I have been studying Periods of Dramatic Economic Change for the last 10 years and have read numerous books and articles. Usually, those periods are described with words like recession, depression, and panic – and until recent generations, these periods happened with some regularity.

If you take the view that Periods of Dramatic Economic Change happened regularly over much of the last 150 years, and that the American economy had amazing development and growth over that time, you can start to reframe what happens during those times. (…and, because I think we will be in a Period of Dramatic Economic Change for a few more years, what is happening now…)

Todd Harrison of Minyanville had a similar thought. In his “The Great Expression” blog post, he repositions The Great Depression as a time of creativity. I like this view, and would like to extend it and broaden it.

It seems to me that Periods of Dramatic Economic Change are times of Great Progression. It is during those times that people and organizations are forced to move forward and change, to adopt new ways of doing things and go in new directions, because during those times people narrow the focus of their spending on only those things that fit their needs most efficiently and effectively. Legacy industries and businesses, which were the most effective in days gone by, are able to hang around during Periods of Incremental Economic Change, usually selling to a slowly diminishing market. But during A Great Progression, when resources need to be spent more productively, there is only support for the most progressive people and businesses who can meet that need.

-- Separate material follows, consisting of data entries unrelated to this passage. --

| Compound | Symmetry | Case | Method | Remark | Formation energy from the elements [eV per atom] | experiment |
|---|---|---|---|---|---|---|
| ordered W0.5Mo0.5N | Pmc21 | - | PBEsol | - | -0.5 | - |
| TaZrHf2Si8 | C222 | - | SevenNet-l3i5 (machine-learned potential) | - | -0.5 | - |
| Bi2Sb2STe5 | Pm | 2D slab, 1-layer | PBE+D3(BJ) | - | -0.1 | - |
| AlGa2In3P6 | C2 | - | r2SCAN | - | -0.5 | - |
| niobium oxydiiodide (NbOI2) | C2 | - | PBE+D3(BJ) | - | -1.5 | - |
| MoPI | P63mc | - | PBE+D3(BJ) | - | -0.1 | - |
| InYTeSe | R3m | - | MACE-MPA-0 (machine-learned potential) | - | -1.2 | - |
| HgCd3SSe3 | R3m | - | PBEsol | - | -0.5 | - |
| Sc3B5As4P4 | Pm | - | PBEsol | - | -0.3 | - |
| WHfO5 | Pm | - | optB88-vdW | doubtful: it includes the strain energy of another functional's geometry | -2.9 | - |
| TaAl | Cmmm | - | PBE | - | -0.2 | TaAl (phase not stated): formation enthalpy = -19.2 kcal/mol, or -0.416 eV/atom (298 K) |
| ordered InTe0.5Se0.5 | R3m | - | PBE+D3(BJ) | - | -0.4 | - |
| Ti2HfSnO8 | P3m1 | - | MACE-MPA-0+D3(BJ) (machine-learned potential) | - | -2.7 | - |
| ordered Si0.375Ge0.625 | P-43m | - | PET-OMat-S (machine-learned potential) | - | 0.0 | - |
| Al3TaTi2 | Pmmm | - | RPBE | doubtful: it includes the strain energy of another functional's geometry | -0.3 | - |
| Nb3S3Te2Se | - | 2D slab | PBEsol | - | -0.8 | - |
| Ga2MnTi | Pmmm | - | PBEsol | - | -0.3 | - |
| CsSbO2 | C2/c | - | LAK | doubtful: it includes the strain energy of another functional's geometry | -1.7 | - |
| ordered SiSe1.5S0.5 | - | 2D slab | PBE | - | -0.5 | - |
| AgAlSb4O12 | P2/m | - | r2SCAN+D3(BJ) | doubtful: it includes the strain energy of another functional's geometry | -1.6 | - |
| bismuth tellurium chloride (BiTeCl) | P63mc | 2D slab, 1-layer | PBE+D3(BJ) | - | -0.5 | - |
| Sn2SSe3 | Pc | sheet, 1 layer | rev-vdW-DF2 | - | -0.3 | - |
| In2SeS | R3m | sheet, 1 layer | PBE+D3(BJ) | - | -0.5 | - |
| TiNiSi4 | R-3m | - | PBE | - | -0.3 | - |
| Sc2AlN3 | C2/c | - | PET-OMat-S (machine-learned potential) | - | -1.6 | - |
| Mg3Br5Cl | - | 2D slab | PET-MAD-S 1.6 (machine-learned potential) | - | -1.9 | - |
| Zr3SiC4 | P63mc | - | PET-OMat-S (machine-learned potential) | - | -0.3 | - |
| HgZn3Cd8S2Se10 | P1 | - | PBE | - | -0.6 | - |
| schafarzikite-type zinc antimonite | - | - | r2SCAN+rVV10 | - | -1.5 | - |
| NbVCN | P3m1 | - | PET-OMat-S (machine-learned potential) | - | -0.7 | - |
| TaWMo2Si8 | Pmmm | - | LDA | doubtful: it includes the strain energy of another functional's geometry | -0.5 | - |
| HfZr4Se10 | R-3m | - | PET-MAD-S 1.6 (machine-learned potential) | - | -1.2 | - |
Compound & Case & Functional & Remark & ¹⁷⁷Hf Fermi contact hyperfine interaction [MHz] & Axial part (A∥ − A$_{iso}$)/2 of the ¹⁷⁷Hf hyperfine tensor [MHz] \\
\hline
monoclinic HfO$_2$ & interstitial Li atom, charge 0, spin 1/2, about C1 symmetry, nucleus: Hf with 7 O at 2.05 to 2.26 Å, 5.62 Å from the atom with the most spin & PBEsol on HSE06 geometries & hardly checked against measurements for such a metal; this charge is never the stable one; the orbital term is left out, and may be large; the isotropic part lacks core polarization & 17.4 & -0.53 \\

formula  symmetry  system  functional  result
Pd₆Ca₂Sb(100) slab  C2/m  9.5 Å thick film  r²SCAN  vacuum work function 3.82 eV
Zn₈Ir₄Ca  I4/mmm  -  PBEsol  DOS within ~0.4 eV of E_F 0.394 states/eV per atom; Hill shear modulus 62.86 GPa; isotropic Young's modulus in the Voigt–Reuss–Hill (VRH) scheme 163.4 GPa; single-crystal elastic constant C11 250.0 GPa; single-crystal elastic constant C12 40.11 GPa; single-crystal elastic constant C13 94.24 GPa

By way of example, I thought I would show The Great Depression as The Great Progression by showing how it worked in the 1930s. Here are some facts about the positive or progressive parts of the economy during the 1930s:

  • Earnings of the best 20 performing large companies were essentially flat from the peak in 1929 to the bottom in 1933 (Bridgewater Associates)
  • General Motors took the US auto leadership position from Ford
  • Radio adoption increased from 50% to 90% (Arik Hesseldahl,
  • 70-75% of the working population had a job throughout the decade
  • Hewlett-Packard, Polaroid, Texas Instruments, Tyson Foods, and Continental Airlines were started
  • Proctor & Gamble created the radio soap opera
  • Benton & Bowles, a radio-focused ad agency started in 1929, grew to $15 million in annual billings by 1936.
    • “Theaters that had once disdained selling popcorn and candy because it seemed cheap and undignified now discovered that candy returned a 45 percent profit and popcorn three or four times its cost…Snacking while watching a movie became commonplace.”
    • The drive-in movie theater made its debut in 1933, and many urban areas had at least 1 drive-in by the end of the 1930s.
    • “Improved production methods helped sharply increase the sale of canned fruits and vegetables.”
    • Clarence Birdseye developed a means of quick-freezing on a large scale, so that by 1934 Americans were buying 39 million pounds a year of frozen foods.
    • “A 1935 study reported that, compared to 1918, American meals were more varied and nutritious. Consumption of milk was up 25 percent, commercial baked goods had increased 40 percent, canned fruits and vegetables had risen nearly 400 percent, and oranges had soared 1,000 percent. Ironically, the very idea that eating less could mean eating better, especially if vitamin-rich foods were included in the diet, served middle-class Americans well in adjusting to economic depression.”
    • “The trend toward mass-produced clothing continued.”
    • The advent of the school bus [in the 1920s] supported the movement toward school consolidation.
    • “Students in ever-increasing numbers continued to enroll in institutions of higher education. 400,000 more students were in colleges and universities at the end of the decade than at its outset.”
    • Pool tables, slot machines, and bingo cards grew more popular in saloons after Prohibition was repealed in 1933.
    • “The rising flood of automobiles moved businesses to try catching the eye of passengers with distinctive roadside structures, signs, and billboards.”
    • Fortune (1930), Newsweek (1933), and Life (1936) started.
    • “Cigarette sales shot up sharply” and “Well-advertised cigarettes continued to increase their sales throughout the 1930s.”
    • Scotch tape became popular as people used it to repair household items.
    • The number of cars increased by about 15%, and the amount of gasoline sold increased by about 25%.
    • The popularity of inexpensive mass entertainment stayed about the same throughout the decade.
    • The generation of children born in the 1930s would be the smallest of the century and throughout their later lives would continue to experience the consequences (including less competition for college admission and jobs).
    • “Communities of 10,000 to 100,000 grew the most.”

As you can see, there were a number of positive things happening economically during the 1930s, and that Period of Dramatic Economic Change demonstrated some trends and forces that would last decades.

I want to acknowledge that Dramatic Economic Change is hard for many people. I think the best way we can help everyone get through The Great Progression that we are in today is to understand the opportunities that are presenting themselves now, to be creative and nimble, to focus on our unique strengths and interests, and to work hard. (As a management consultant, that’s what I’m always working with my companies to do.)

I think more people focusing on the positive, productive and progressive will help everyone to make it through The Great Progression that we are in faster and better. The question is not how we can succeed in spite of this economy, but how we can succeed because of it.